Austrian Bread Dumplings (Knödel‎) Recipe

Austrian bread dumplings are an absolute treat and Zedl, our traditional family bread, is the BEST starting point for making these brilliant boiled bread balls.

Austrian bread dumplings
Austrian bread dumplings made with Zedl

In general, you will only need a few ingredients to make Austrian bread dumplings: stale white bread rolls, milk, water, eggs, salt and chives for decoration (optional).

Austrian bread dumplings are great with…

  • Creamy chanterelle and parsley mushroom ragout
  • Roast pork, venison stew and Gulasch
Dumplings with wild mushroom sauce
Dumplings with wild mushroom sauce
My mum's venison stew with bread dumplings
My mum’s venison stew with bread dumplings

Ingredients – Makes 8 bread dumplings

Please note that this recipe is based on an authentic Austrian enriched yeast bread called Innviertler Zelten (or Zedl in dialect) which is the secret basis for the best bread dumplings by a mile. You can also use standard white bread instead, but you might need to adjust the liquid you add accordingly. If you are using standard white bread, you may want to consider taking a look at this recipe for Serviettenknödel, by fellow blogger Ginger & Bread.

  • 850g Zedl
    Note: The bread should ideally be several days old and a little stale.
  • Approximately 650ml of liquid (combine 325g milk and 325g water)
  • 2 eggs
  • 7g salt
  • A handful of chives, chopped

How to make Knödel‎ (Austrian bread dumplings)

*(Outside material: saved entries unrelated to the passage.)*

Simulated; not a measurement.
{"formula": "SrMn3(P2O7)2", "space_group": "P2_1/c", "property": "magnetic ground state among collinear orders", "method": {"name": "r²SCAN+U (U = 1.7 eV on Mn)", "program": "dft", "known_error": "On oxides and halides with a U in our tests, it told rightly whether a magnet has a net moment or is an antiferromagnet in 158 of 184, missed measured ordered moments by 0.3 μB on average, and gave an order to 10 of 11 that really have none. Its competing phases and elements may have used one too. Put on one zero, their energies agreed within 0.13 meV per atom in nine of ten, but about one magnetic run in fifty ended in another state."}, "notes": ["The moments are spins alone, and a site's is that within a sphere whose radius is about 0.4 of its atom's shortest bond.", "A label such as Mn1 counts that element's sites, in the structure's order.", "In our tests on oxides of divalent Mn or Ni, the gap in r²SCAN with a U was mostly too narrow, by up to 1.8 eV."], "caution": "Some of these results are doubtful; see the notes after them.", "structure": {"cell": {"a": 7.69, "b": 7.819, "c": 9.662, "beta": 111.68}, "sites": [["Sr", "2a", 0, 0, 0], ["Mn", "2b", 0.5, 0, 0], ["Mn", "4e", 0.3078, 0.1201, 0.4668], ["P", "4e", 0.106, 0.061, 0.7044], ["P", "4e", 0.3803, 0.7044, 0.1925], ["O", "4e", 0.0889, 0.5212, 0.8], ["O", "4e", 0.1213, 0.1833, 0.5884], ["O", "4e", 0.1819, 0.6227, 0.1776], ["O", "4e", 0.2298, 0.117, 0.864], ["O", "4e", 0.3309, 0.8735, 0.1113], ["O", "4e", 0.4666, 0.5815, 0.1132], ["O", "4e", 0.4907, 0.7143, 0.359]], "relaxed_in": "r²SCAN+U (U = 1.7 eV on Mn)", "starting_structure": "a measured one from the Crystallography Open Database"}, "values": {"magnetic_order": "ferrimagnetic", "kind_of_order_is_decided_in_this_method": false, "net_moment_μB_per_formula_unit": 5.0, "magnetisation_T": 0.22, "site_moments_μB": {"Mn1": -4.26, "Mn2": 4.28, "O6": 0.04}, "list_of_orders": [{"order": "the ground state's order (spins opposed in all of the Mn1–Mn2 pairs at 3.28 Å, all at 4.90 Å and none of the Mn2–Mn2 pairs at 5.35 Å)", "energy_meV_per_magnetic_atom": -3.2}, {"order": "spins opposed in all of the Mn1–Mn2 pairs at 3.28 Å, all at 4.90 Å and all of the Mn2–Mn2 pairs at 5.35 Å", "energy_meV_per_magnetic_atom": -3.1}, {"order": "spins opposed in all of the Mn1–Mn2 pairs at 3.28 Å, none at 4.90 Å and all of the Mn2–Mn2 pairs at 5.35 Å", "energy_meV_per_magnetic_atom": -2.9}, {"order": "parallel spins", "energy_meV_per_magnetic_atom": 0}]}, "ground_state": {"method": "r²SCAN+U", "program": "dft", "energy_above_hull_meV_per_atom": 0}, "notes_on_the_results": {"notes": ["By their coarse meshes of k-points, the list's energies can be several meV off.", "The magnetic order is undecided, since the lowest states are too close to rank with confidence. One of them has opposed spins and no net moment, and the values are for another. Spins are opposed in all of the Mn1–Mn2 pairs at 3.28 Å and in none of the Mn2–Mn2 pairs at 3.36 Å.", "This is the lowest state found from 18 collinear starts. The list's distances and energies, per Mn, are from rougher runs with fewer k-points, on the structure relaxed from parallel spins. With the full k-points, and relaxed only where that promised a gain, this state lies 3.2 meV per Mn below parallel spins. Relaxing this order promised next to no gain, so its structure is the one to which the parallel start relaxed. The gap depends on the order: in r²SCAN+U and on the same k-points, another state, with opposed spins and no net moment, has a gap that is 0.10 eV wider. The list leaves out further states, from −2.6 up."]}}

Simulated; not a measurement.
{"formula": "VOTe", "space_group": "Pmmn", "property": "Bader charges", "method": {"name": "r²SCAN+rVV10, with Bader's analysis of the density", "program": "our DFT code", "known_error": "In our tests on over 100 crystals, our DFT code's and VASP's mean charges of an element differed by 0.01 e in the median, and by about 0.3 e at most, in perchlorates, where our DFT code's match a calculation with all the electrons."}, "notes": ["A Bader charge is not an oxidation state: in a salt it's usually smaller, and in an alloy it also counts how the atoms share the space.", "Our own script averages the atoms' charges, and gives any maximum of the density on a bond between two like atoms of a non-metal or metalloid to those atoms.", "Electrons between the atoms, as in an electride, count as an atom's unless the density has a maximum there.", "The values leave out spin–orbit coupling.", "The remaining notes are on the crystal's structure and ground state.", "Without a U, r²SCAN+rVV10 can turn an insulating oxide or halide with moments into a metal.", "r²SCAN+rVV10 can give a metal moments that are too large, or that the real one lacks, and can choose the wrong order."], "caution": "The crystal's structure or ground state is in some doubt; see the notes after the results.", "structure": {"origin_choice": 2, "cell": {"a": 3.228, "b": 3.567, "c": 9.137}, "sites": [["V", "2a", 0.25, 0.25, 0.1135], ["O", "2b", 0.25, 0.75, 0.0086], ["Te", "2a", 0.25, 0.25, 0.6878]], "relaxed_in": "r²SCAN+rVV10", "starting_structure": "a calculated one from the Alexandria database"}, "values": {"mean_charges_e": {"V": 1.7, "O": -1.19, "Te": -0.51}, "mean_basin_volumes_Å3": {"V": 9.2, "O": 9.5, "Te": 33.9}}, "ground_state": {"method": "r²SCAN+rVV10", "program": "our DFT code", "energy_above_hull_meV_per_atom": 167, "magnetic_order": "ferromagnetic", "kind_of_order_is_decided_in_this_method": false}, "notes_on_the_results": {"notes": ["The remaining notes are on the crystal's structure and ground state.", "The crystal's relaxation began in space group P4/nmm with 6 atoms in the primitive cell, and didn't keep that symmetry.", "The magnetic order is undecided, since the lowest states are too close to rank with confidence."]}, "run_times": {"this_property": ["Our DFT code, r²SCAN+rVV10 single point with Bader charges (12 atoms, 400 k-points, spin-polarised): 60 s on 16 vCPUs (AMD EPYC)."]}}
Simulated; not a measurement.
{"formula": "Zr3Cu2Zn3", "space_group": "P-62m", "property": "electric field gradients and quadrupole couplings", "method": {"name": "r²SCAN", "program": "dft", "known_error": "In our tests on 74 crystals, 83 quadrupole couplings of various elements lay typically 10% from the measured ones, and within 25% four times in five, though small ones can be far off."}, "notes": ["The gradients are for atoms at rest. Vzz is the tensor's principal value of largest size. A coupling is the size of eQVzz/h, for the isotope's tabulated quadrupole moment Q (Stone, IAEA, INDC(NDS)-0833, 2021)."], "caution": "Some of these results are doubtful; see the notes after them.", "values": {"sites": {"Zr": {"Vzz_1e21_V_per_m2": 8.04, "asymmetry": 0.34, "isotope": "91Zr", "quadrupole_coupling_size_MHz": 34.2, "highest_NQR_line_MHz": 10.1}, "Cu": {"Vzz_1e21_V_per_m2": 0.83, "asymmetry": 0.0, "Vzz_axis": "along c", "isotope": "63Cu", "quadrupole_coupling_size_MHz": 4.43, "highest_NQR_line_MHz": 2.22}, "Zn": {"Vzz_1e21_V_per_m2": -4.19, "asymmetry": 0.62, "isotope": "67Zn", "quadrupole_coupling_size_MHz": 12.4, "highest_NQR_line_MHz": 3.48}}}, "structure": {"cell": {"a": 6.636, "c": 3.606}, "sites": [["Zr", "3f", 0.3964, 0, 0], ["Cu", "2d", "1/3", "2/3", 0.5], ["Zn", "3g", 0.7641, 0, 0.5]], "relaxed_in": "r²SCAN", "starting_structure": "a calculated one from the Alexandria database"}, "ground_state": {"method": "r²SCAN", "program": "dft", "energy_above_hull_meV_per_atom": 102, "magnetic_order": "none"}, "notes_on_the_results": {"notes": ["By Löwdin's projections, Cu's d orbitals hold 9.63 electrons, and dxy + dx²−y² − (dxz + dyz)/2 − dz² is +0.01, with z along the axis of Vzz. These counts move charge from anions to cations, so they compare only between sites with like neighbours, and to about 0.03 electron. A positive imbalance makes Vzz more positive, but uneven p orbitals, which aren't counted, often outweigh it.", "At Zr and Zn, a coarser mesh of k-points may change the gradient by up to a quarter, or by 0.04 × 10²¹ V/m² where it is small."]}, "run_times": {"this_property": ["r²SCAN single point with electric field gradients (8 atoms, 3,381 k-points): 12 s on 16 vCPUs (AMD EPYC).", "r²SCAN single point with electric field gradients (8 atoms, 1,800 k-points): 65 s on 4 vCPUs (Intel Xeon).", "r²SCAN single point (8 atoms, 896 k-points): 52 s on 4 vCPUs (Intel Xeon).", "Together these used 11 vCPU-minutes."]}}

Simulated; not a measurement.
{"formula": "Fe5Ir4", "space_group": "I4/mmm", "property": "magnetic moments under pressure", "method": {"name": "r²SCAN, from cells of slightly less and more volume with the shape and atoms relaxed, at 0 K", "program": "dft", "known_error": "In our tests of r²SCAN on three strongly magnetic metals, the net moment's fall with pressure was within 12% of the measured one in two of them, but three times too small in YFe₂, and in 29 crystals whose d ln m/d ln V was 1 or more, another meta-GGA found no magnetic order in half, and typically differed by a factor of two in the rest."}, "notes": ["The values leave out spin–orbit coupling.", "The remaining notes are on the crystal's structure and ground state.", "r²SCAN puts the magnetic metals Cr, Fe and Co too low in energy beside many of their compounds, so one that has been made can seem unstable, most of all where that element is among its competing phases.", "r²SCAN can give a metal moments that are too large, or that the real one lacks, and can choose the wrong order."], "caution": "The crystal's structure or ground state is in some doubt; see the notes after the results.", "structure": {"cell": {"a": 8.178, "c": 3.552}, "sites": [["Fe", "2a", 0, 0, 0], ["Fe", "8i", 0.3333, 0, 0], ["Ir", "8h", 0.3368, 0.3368, 0]], "relaxed_in": "r²SCAN", "starting_structure": "a calculated one from the Alexandria database"}, "values": {"log_moment_slope_with_log_volume": 0.77, "hydrostatic_bulk_modulus_GPa": 228}, "ground_state": {"method": "r²SCAN", "program": "dft", "energy_above_hull_meV_per_atom": 138, "magnetic_order": "antiferromagnetic"}, "notes_on_the_results": {"notes": ["With 2% less and more volume (steps of 0.02 in ln V), and the shape and atoms relaxed, in the same magnetic order, the pressure changes by +4.77 and −4.36 GPa, which is a bulk modulus of 228 GPa. Each 1% of volume changes a by 0.35% and c by 0.30%.", "The integral of the spin density's size, which is 1.86 μB per atom, changes by −1.59% when squeezed and by +1.50% when stretched, so d ln m/d ln V is 0.77.", "The remaining notes are on the crystal's structure and ground state.", "In its magnetic order, a distortion strains the crystal by up to 0.6% and shifts atoms by up to 0.01 Å, which is averaged out in the structure that is given."]}, "run_times": {"this_property": ["r²SCAN relaxation in a fixed cell, 6 runs (18 atoms, 400 k-points, spin-polarised): from 29 s (4 steps) to 57 s (5 steps) on 16 vCPUs (AMD EPYC), summing to 4.4 min."]}}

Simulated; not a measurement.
{"formula": "Pt2B", "space_group": "Pnnm", "property": "surface energy and work function", "of": {"face": "(1 0 0)", "termination": "half a plane of Pt, with B at 1.05 Å beneath it as cut"}, "method": {"name": "r²SCAN on a slab", "program": "dft", "known_error": "In our r²SCAN tests, work functions were 0.2 eV too low on average and up to 0.7 (37 faces of 16 crystals), and five elements' mean surface energies within 21% of measurement; compounds' are untested."}, "notes": ["The surface stress is rough: in our test on one face of a metal, it went from 0.8 to 1.9 N/m with the mesh and the thickness.", "The cut leaves half of one plane on each side, and a face that ends in a whole plane can have very different values.", "The cut breaks 32.5 Pt–Pt (2.84 to 2.85 Å) and 10.8 Pt–B (2.18 Å) bonds per nm², for the two new faces together.", "The slab is bare and stoichiometric. A learned potential (PET-OMat) chose its cut and starting positions, from which r²SCAN relaxed it. A reconstruction may have been missed, and no other thickness was tried.", "The values leave out spin–orbit coupling."], "values": {"surface_energy_J_per_m2": 1.93, "work_function_eV": 4.65, "tensile_surface_stress_averaged_over_directions_N_per_m": 1.3, "outer_atoms_move_out_from_slab_middle_A": {"Pt": -0.24}}, "structure": {"cell": {"a": 4.25, "b": 5.631, "c": 3.282}, "sites": [["Pt", "4g", 0.2538, 0.3355, 0], ["B", "2a", 0, 0, 0]], "relaxed_in": "r²SCAN", "starting_structure": "a calculated one from the Alexandria database", "slab": {"atoms": 24, "thickness_A": 17.0, "surface_cell": {"a": 3.28, "b": 5.63, "gamma": 90.0}}}, "ground_state": {"method": "r²SCAN", "program": "dft", "energy_above_hull_meV_per_atom": 0, "magnetic_order": "none"}, "notes_on_the_results": {"notes": ["Another cut of this face gives 1.85 J/m²."]}, "run_times": {"this_property": ["The learned potential PET-OMat, first guess at the structure, which DFT may not use (6 atoms): 11 s on 4 vCPUs (AMD EPYC).", "The learned potential PET-OMat, screening and relaxations of candidate slabs, 3 runs (at most 112 atoms): from 42 s (1 face) to 4.0 min (14 faces) on 16 vCPUs, summing to 5.7 min.", "r²SCAN relaxation in a fixed cell, 4 runs (cell with vacuum): from 19 s (18 atoms, 99 k-points, 5 steps) to 51 s (30 atoms, 66 k-points, 6 steps) on 16 vCPUs (AMD EPYC), summing to 2.5 min.", "r²SCAN single point, 8 runs: from 9 s (6 atoms, 2,652 k-points) to 51 s (48 atoms, 81 k-points, cell with vacuum) on 16 vCPUs (AMD EPYC), summing to 3.2 min.", "Together these used 3.1 vCPU-hours.", "These runs were for 4 cuts of its faces together."]}}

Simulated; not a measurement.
{"formula": "TiFeRhAl", "space_group": "F-43m", "property": "point defect", "of": {"defect": "C on Al's site"}, "method": {"name": "HSE06 supercell at one k-point, with the atoms held where r²SCAN left them after a search in PBEsol, and corrected for its size", "program": "VASP 6.6.1, with our DFT code for the band gap and the permittivities, and pydefect 0.10.1 for the correction"}, "notes": ["The remaining notes are on the crystal's structure and ground state.", "In an intermetallic compound, boride, carbide or silicide of a transition metal, the gap in r²SCAN can be too wide as well as too narrow."], "caution": "Some of these results are doubtful; see the notes after them.", "structure": {"cell": {"a": 5.924}, "sites": [["Ti", "4a", 0, 0, 0], ["Fe", "4c", 0.25, 0.25, 0.25], ["Rh", "4d", 0.75, 0.75, 0.75], ["Al", "4b", 0.5, 0.5, 0.5]], "relaxed_in": "r²SCAN", "starting_structure": "a calculated one from the Open Quantum Materials Database"}, "values": {"stable_charges": null, "transition_levels": null}, "ground_state": {"method": "r²SCAN", "program": "our DFT code", "energy_above_hull_meV_per_atom": 0, "magnetic_order": "none"}, "notes_on_the_results": {"notes": ["Charges from +1 to −1 were calculated, in a supercell of 64 atoms whose images lie 10.3 Å apart. There, at one mean-value k-point, away from Γ, VASP relaxed ten defect structures with PBEsol, and then, with r²SCAN, the best at each charge that the defect held. A relaxation stops, often at its first step in the second functional, once it is predicted to gain under 4 meV more in the first or 8 meV in the second, and that gain is counted. One that runs out of steps may have up to 50 meV left. The size correction (after Kumagai and Oba) uses a static permittivity of 54. Across a direct gap of only 0.40 eV that permittivity may be too large, and so the correction too small.", "VASP then ran HSE06 on two of the defect's structures and on the perfect cell, with the atoms held. Those are the states that were stable in r²SCAN or might become so, and the hybrid hasn't tested any other charge. The valence-band top is the perfect cell's highest level, moved by r²SCAN's step from its k-point to the true top, and the gap of 1.3 eV is HSE06's by our DFT code.", "Its levels in HSE06 aren't settled, since not every run finished soundly.", "Counting from the valence-band top, the study from r²SCAN's energies, in the same gap, has (+1/0) not settled.", "These further numbers aren't settled. HSE06 has only a state at a charge of +1, and so no level."], "on_the_method": {"known_error": "Twenty donors' levels were 0.13 eV from measured ones on average, but the eight deeper than 0.1 eV were 0.3 off and the worst 1.2."}}, "run_times": {"this_property": ["Our DFT code, r²SCAN single point (4 atoms, 6×6×6 k-mesh): 3 s on 4 vCPUs (AMD EPYC).", "Our DFT code, HSE06 single point with band energies (4 atoms, 7×7×7 k-mesh, bands at 3 k-points): 51 s on 16 vCPUs (Intel Xeon).", "Our DFT code, r²SCAN single point with band energies (4 atoms, 7×7×7 k-mesh, bands at 4 k-points): 7 s on 4 vCPUs (Intel Xeon).", "Our DFT code, r²SCAN DFPT Γ-point phonons, permittivity and Born charges with their ground state (4 atoms, 9×9×9 k-mesh, 14×14×14 k-mesh for the density and further k-points of its own for the field's response): 73 s on 4 vCPUs (AMD EPYC).", "pydefect, finite-size charge corrections, 9 runs: 2 to 3 s each on 4 vCPUs, summing to 20 s.", "Its runs, timed or not, include those on the perfect crystal, and the semilocal search for the defect's structures."]}}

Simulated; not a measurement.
{"formula": "PdAuF6", "space_group": "P-1", "property": "altermagnetism and spin splitting", "method": {"name": "r²SCAN", "program": "dft", "known_error": "Its classing of a given order agreed with a second analysis for all 137 antiferromagnets in our tests, so it is as sure as the calculated order and structure."}, "notes": ["In the calculated order, spins are opposed in all of the Au–Au pairs at 4.92 Å and in none at 5.01 Å. The real crystal's pattern can be another.", "The values leave out spin–orbit coupling.", "The remaining notes are on the crystal's structure and ground state.", "With spin–orbit coupling a gap in r²SCAN is usually too narrow, so it needn't be nearer the real one than the gap without.", "r²SCAN can choose the wrong magnetic order, or give one to a crystal that really has none."], "caution": "The crystal's structure or ground state is in some doubt; see the notes after the results.", "values": {"is_altermagnet": false, "largest_spin_moment_within_a_sphere_μB": 0.52}, "structure": {"cell": {"a": 5.225, "b": 4.92, "c": 5.384, "alpha": 70.69, "beta": 69.62, "gamma": 59.08}, "sites": [["Pd", "1a", 0, 0, 0], ["Au", "1h", 0.5, 0.5, 0.5], ["F", "2i", 0.072, 0.7392, 0.7569], ["F", "2i", 0.2457, 0.61, 0.2237], ["F", "2i", 0.3549, 0.0493, 0.7775]], "relaxed_in": "r²SCAN", "starting_structure": "a calculated one from the Alexandria database"}, "ground_state": {"method": "r²SCAN", "program": "dft", "energy_above_hull_meV_per_atom": 53, "magnetic_order": "antiferromagnetic"}, "notes_on_the_results": {"notes": ["It isn't an altermagnet, since a translation takes one spin's atoms to the other's, which makes the two spins' bands the same at every k-point. None of the orders that were searched is one.", "The remaining notes are on the crystal's structure and ground state.", "Started from a learned potential's guess instead, DFT relaxes the crystal into another form, with space group P-1 and 13.82 Å³ per atom, which is 9 meV per atom lower, and which the energy above the hull doesn't count.", "Without a U, the gap in r²SCAN of a compound with moments on an open d shell can be several times too narrow."]}}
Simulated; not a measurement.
{"formula": "Mg3ZnO4", "space_group": "R-3m", "property": "Raman spectrum", "method": {"name": "harmonic modes at Γ, from force constants, Born charges and Raman tensors by perturbation theory in r²SCAN, with Placzek's formula for a powder's areas at 532 nm and 300 K, off resonance", "program": "The DFT code, with our own scripts for the modes, their symmetries and their areas", "known_error": "In our tests on 40 insulators, half of 110 measured Raman lines were met within 1.4%, and nine in ten within 7%; the line of largest area was the one that is measured strongest in 8 of 10 crystals (whose spectra we took from memory), and no efficiency was set against a measured one."}, "notes": ["Strongest means of largest area. Widths aren't calculated, and a narrow line may stand taller.", "Only a few kinds of bond are examined in naming a mode's motion, so it may also stretch others.", "The remaining notes are on the crystal's structure and ground state.", "The gap in r²SCAN is typically 20 to 30% too narrow, by our tests."], "caution": "Some of these results are doubtful; see the notes after them.", "values": {"lines_allowed_by_symmetry": 6, "strongest_line_cm-1": 332, "strongest_line_percent_of_area": 37, "strongest_line_efficiency_1e-9_per_cm_per_sr": 12, "total_efficiency_1e-9_per_cm_per_sr": 33, "lines": [{"frequency_cm-1": 157, "symmetry": "Eg", "area_percent_of_strongest": 78, "kinetic_energy_and_motion": "Mg 58%, O 42%"}, {"frequency_cm-1": 323, "symmetry": "A1g", "area_percent_of_strongest": 30, "kinetic_energy_and_motion": "Mg 59%, O 41%"}, {"frequency_cm-1": 332, "symmetry": "Eg", "area_percent_of_strongest": 100, "kinetic_energy_and_motion": "O 87%"}, {"frequency_cm-1": 379, "symmetry": "Eg", "area_percent_of_strongest": 12, "kinetic_energy_and_motion": "O 71%, Mg 29%; stretches Mg–O"}, {"frequency_cm-1": 568, "symmetry": "A1g", "area_percent_of_strongest": 25, "kinetic_energy_and_motion": "O 100%"}, {"frequency_cm-1": 670, "symmetry": "A1g", "area_percent_of_strongest": 29, "kinetic_energy_and_motion": "O 60%, Mg 40%; stretches Mg–O"}], "optical_modes_by_where_symmetry_allows_them": {"Raman": "3A1g + 3Eg", "infrared": "4A2u + 4Eu"}, "mean_electronic_permittivity": 3.34}, "structure": {"cell": {"a": 2.987, "c": 29.208}, "sites": [["Mg", "3a", 0, 0, 0], ["Mg", "6c", 0, 0, 0.2503], ["Zn", "3b", 0, 0, 0.5], ["O", "6c", 0, 0, 0.1237], ["O", "6c", 0, 0, 0.3748]], "relaxed_in": "r²SCAN", "starting_structure": "a calculated one from the Materials Project"}, "ground_state": {"method": "r²SCAN", "program": "dft", "energy_above_hull_meV_per_atom": 26, "magnetic_order": "none"}, "notes_on_the_results": {"notes": ["The line at 157 cm⁻¹ is 78% as strong as the strongest, so the calculation's error could make them change places.", "For the three strongest lines, the sites with at least 15% of the kinetic energy are: O1 (64%) and O2 (23%) in the Eg line at 332 cm⁻¹; Mg2 (58%) and O1 (30%) in the Eg line at 157 cm⁻¹; Mg2 (59%), O1 (21%) and O2 (19%) in the A1g line at 323 cm⁻¹. An element's sites are numbered in the structure's order.", "A separate calculation of its harmonic spectrum, by frozen waves, found no imaginary mode at its own wavevectors."]}, "run_times": {"this_property": ["r²SCAN DFPT Γ-point phonons, permittivity and Born charges with their ground state (8 atoms, 128 k-points, further k-points of its own for the field's response): 31 s on 4 vCPUs (AMD EPYC).", "r²SCAN DFPT Raman tensors and χ⁽²⁾ with their ground state (8 atoms, 49 k-points, 392-point k-mesh for the density and further k-points of its own for the field's response): 23 s on 16 vCPUs (AMD EPYC).", "Together these used 8.2 vCPU-minutes."]}}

  • Cut the Zedl or other white bread into small cubes (roughly 0.5 – 1 cm)
  • Fill up a large bowl with the cubed bread 
  • Boil the milk-water mixture and pour over the bread
  • Cover the bowl with a cover or use a plate or chopping board to cover it. This keeps the steam inside the bowl and helps to soften the bread cubes.
  • Leave for about 10 minutes to allow the bread to soak up and absorb all the liquid.
  • Add the eggs and the salt and mix everything together with wet hands
    Here is the important bit about the mixture’s consistency…
    – There shouldn’t be any dry bits of bread in the mixture. If there are, add a little bit more hot milk or water.
    – On the other hand, the mixture shouldn’t be too liquid either or you are running the risk that the dumplings will fall apart. If you’ve added too much liquid, you should balance this out by adding a little flour.
    – Overall, the liquid should have been fully soaked up and the mixture should feel firm and just a little sticky.
  • Once mixed, leave to rest for another 5 minutes before shaping the dumplings.
  • Wet your hands, take a portion of the dumpling mixture to comfortably fit into your cupped hand and squeeze everything together while you shape and form a round dumpling.
  • Bring a large pan of water to the boil – You can boil the dumplings straight away or leave them to rest for 30 mins. I would recommend this if you make the dumplings with normal white bread as they will keep their shape better.
  • Add the dumplings once the water is bubbling away and boil for 15 minutes.
  • Remove with a slotted spoon and place on a serving plate.
  • Decorate with chopped chives.


Add chopped parsley or onions (fried) into the dumpling mixture to give it additional flavour. You could even add finely chopped smoked meat and eat as a main dish with cabbage salad.

Tips for leftover bread dumplings

Savoury option
Chop the dumplings into bite-sized pieces, slice an small onion into very thing rings and mix with oil, white wine vinegar, salt and pepper. Voilà – dumpling salad!

Sweet option
Slice up the dumplings and fry with 1 or 2 eggs, add a little salt and eat with plum compote.

If you love dumplings as much as I do, there are a LOT more recipes in Maria Wiesmüller’s book ‘Knödel’ with cooking instructions for other favourites of mine: liver dumplings, Germknödel and Topfenknödel!